Sources from the Bulgarian branch of the Trans-Balkan Pipeline company told Novinite.com (Sofia News Agency) that the company, a joint venture of Bulgaria, Greece, and Russia, “is solely responsible for building and operating a good, safe, and environment-friendly pipeline” and had very little influence over the political fate of the project.
Novinite.com has attempted to reach the company’s PR director Vladimir Nemtsev but was told that he will be available on Tuesday. The head office of TBP in the Netherlands, as well as the contact official of some of the international participants in the project – Russian companies Rosneft and Gazprom Neft, and Hellenic Petroleum – were also unavailable for comments and reactions due to the end of the working day on Friday.

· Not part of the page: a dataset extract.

First-principles data

With LAK ΔSCF on r²SCAN geometries, we obtain for an O atom (neighbours Ga at 1.80 Å (which has 3 O), Ga at 1.96 Å (4 O), Zn at 2.13 Å (5 O); 2.98 Å from the defect) at an O vacancy holding one H (charge -1; as H on metal; the missing O was bonded to 2 In, 1 Ga and 1 Zn; nearest metals Zn at 1.9 Å, Ga at 2.0 Å, In at 2.6 Å, In at 2.8 Å and Ga at 3.2 Å) in amorphous InGaZnO4 with a low mass density of 5.53 g cm⁻³ (remark: not checked against measurements; a learned potential made the glass; metals trap two of the electrons, and in HSE06 such forms are almost never as stable as charge +1; without the cell's charged background, about 0.2 eV higher per unit of positive charge) an O 1s chemical shift in binding energy, referenced to the average of all O sites in the defect-free film of -0.32 eV.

After Bulgaria’s Minister of Economy, Energy and Tourism, Traicho Traikov, openly admitted that he was startled by Borisov’s statement as the Cabinet had not made any formal decision to pull out of the Burgas-Alexandroupolis project, there have been no further comments by government sources to clear the confusion.
In his brief announced Friday after meeting with the Ambassadors of the EU member states in Sofia, the Bulgarian Prime Minister supported what he described as a “decision” to cancel the country’s participation in the oil pipeline with arguments based on two of the three major points of criticism of the project – its uncertain economic feasibility and its potentially destructive environmental effects. A third point of the main critics usually has to do with increasing Russia’s geopolitical influence in Bulgaria.
Bulgaria and Greece each have a 24.5% stake in the Trans-Balkan Pipeline company, while Russia has 51%. The Russian shares are owned by three energy companies Transneft (33.34%), Rosneft (33.33%) and Gazprom Neft (33.33%); the Greek shares belong to a consortium name HELPE SA-THRAKI SA, a joint venture between Hellenic Petroleum and Thraki, owned by Prometheus Gas and the Latsis Group, which has 23.5%, while 1% belongs to the Greek government. The Bulgarian Burgas-Alexandroupolis Project Company is 100% owned by the Bulgarian government and is under the responsibility of the Minister of Finance, Simeon Djankov.
The construction of the 279 km pipeline for transporting Caspian and Russian oil by circumventing the Bosphorus Straits was expected to be completed by 2011 and to cost about USD 1-1.5 B.